At a meeting this week with community leaders and residents of the Pimlico area, De Francis outlined the preliminary concepts for a project that would cost an estimated $75 to $90 million.
Included would be a demolition of the existing stable areas in front of the grandstand and clubhouse, eight new barns on the backside, extensive landscaping and a relocation of the paddock and jockeys' quarters outside the main plant.
The Preakness barn would be adjacent to the new paddock and would be used for horses only during Preakness week. The rest of the year, it would house memorabilia and museum-type items.
The hitch is that the project is tied to financial assistance from the state -- either in the form of a grant or the installation of slot-machine wagering at Maryland tracks.
De Francis again strongly repudiated a published report last week that said he is exploring other sites for the Preakness.
"It's our strongest desire to stay here for as long as we're around," he told a group assembled in Pimlico's Triple Crown Room. "This is a critically important part of our plan. It's the second-oldest track in America, and its history and tradition cannot be duplicated anywhere else."
De Francis denied that the tracks have monetary difficulties at the moment but said "if we don't get some help, two or three years down the road, we're going to be in serious trouble. Right now, death is not at our door."
The phenomenal success of slot wagering at Delaware Park is already adding pressure to the Maryland horse industry. When that track opens in April, its overnight purse offerings will have doubled, and the forecast calls for more increases.
Purse increases will attract horses from elsewhere, and Pimlico's spring meet always faced a shortage of runners even before this threat developed. If the horses migrate to Delaware, fans will follow.
De Francis plans to plead his case for the money when the state legislature addresses the Racing Reform Act of 1996, presumably next week.

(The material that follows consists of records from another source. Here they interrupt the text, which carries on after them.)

Computed values

When FeCoIr2Be2Si2 [P-4m2] is calculated with DFT (r2SCAN), the ρλ along the worst axis is 16.0 ×10⁻¹⁶ Ω m².

We ran DFT (r2SCAN) on LuMn6Sn6 [P6/mmm] and found that its DOS(EF) is 0.51 per eV per atom.

When lithium copper arsenide (Li2CuAs) [P63/mmc] is calculated with DFT (r2SCAN), the ρλ along the worst axis is 166 ×10⁻¹⁶ Ω m².

We ran hybrid DFT (HSE06) on thallium indium oxide (Tl3InO6) [R-3] and found that its theoretical band gap Eg is 0.79 eV.

When CsRbCN2 [Cm] is calculated with DFT (r2SCAN), the N 2p electron count per atom (filled states) is 4.1 and the barycentre of the filled part of the N 2p band referenced to the valence band edge Ev is -2.51 eV.

We ran DFT (r2SCAN) on intermetallic Mg3Pd4 [R-3] and found that its interband imaginary permittivity ε″ at 0.5 eV is 96, its interband imaginary permittivity ε″ at 0.75 eV is 50, its interband imaginary permittivity ε″ at 1 eV is 30, its interband imaginary permittivity ε″ at 1.25 eV is 21, its interband imaginary permittivity ε″ at 1.5 eV is 17 and its interband imaginary permittivity ε″ at 2 eV is 13.

We ran DFT (r2SCAN) on Li5URh6 [Cmmm] and found that its ε1 at 633 nm is -3.2 and its ε″(633 nm) is 25.

When Ba3Zn2Sb2As2 [C2/m] is calculated with r²SCAN+rVV10, the CIELAB lightness L* is 70, the a* (CIELAB colour) is -3, the CIE 1976 b* coordinate is -1 and the CIELAB chroma is 3.

We ran hybrid DFT (HSE06) on iron gold antimonide (FeAuSb6) [C2/m] and found that its theoretical band gap Eg is 0.00 eV.

We ran r²SCAN+U+rVV10 on potassium lead titanium bromide (KPb2TiBr8) [P-1] and found that its Ti-projected spin moment magnitude from a calculation with spin-orbit coupling is 0.88 Bohr magnetons and its net spin moment μS from a spin-orbit calculation is 1.00 μB per formula unit.

When intermetallic Ag4ZnGa7 [P-3m1] is calculated with DFT (r2SCAN), the unscreened Drude plasma energy is 7.50 eV, the minimum unscreened plasma energy over polarizations is 5.66 eV, the lowest plasmon frequency is 12.17 eV, the localized surface plasmon resonance quality factor −ε1/ε2 at 633 nm is 1.2, the solar absorptance of an opaque sample is 17 % and the luminous transmittance T_lum for a 10 nm thin film is 15 %.

We ran r²SCAN+rVV10 on C14H28N2O12Zn [P-1] and found that its volume per atom is 8.4 Å^3/atom.

When radium rhodium oxide (RaRh4O8) [R-3m] is calculated with DFT (r2SCAN), the radium electric field gradient (Vzz) is -40.6 ×10²¹ V/m² and the EFG asymmetry (Ra) is 0.00.

When yttrium ruthenium telluride (Y4RuTe3) [Cmmm] is calculated with r²SCAN+rVV10, the DOS(EF) is 0.62 per eV per atom.

When C16H30N2O4 [C2] is calculated with r²SCAN+rVV10, the incompressibility is 11 GPa.

We ran r²SCAN+rVV10 on C3H3AgN2O3S [P21/c] and found that its average Bader volume of Ag is 21.3 Å³, its average Bader volume of C is 9.6 Å³, its average Bader volume of O is 15.6 Å³, its average Bader volume of N is 11.7 Å³, its average Bader volume of H is 4.2 Å³ and its average Bader volume of S is 4.9 Å³.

The upgrading of Pimlico will require the acquisition of scattered lots and "five or six homes" on the Rogers Avenue side of the track, according to De Francis.
"We think we can work up a plan where this facility will become one of the great showplaces of racing," he said. "But the cost is extremely high and we will need help."
Live thoroughbred racing at Laurel Park was canceled yesterday because of the weather. Only simulcast wagering was conducted at the track. A decision on today's card will be made this morning. A field of 10 older sprinters is scheduled to vie in the feature, the $50,000-added Hoover Stakes at six furlongs.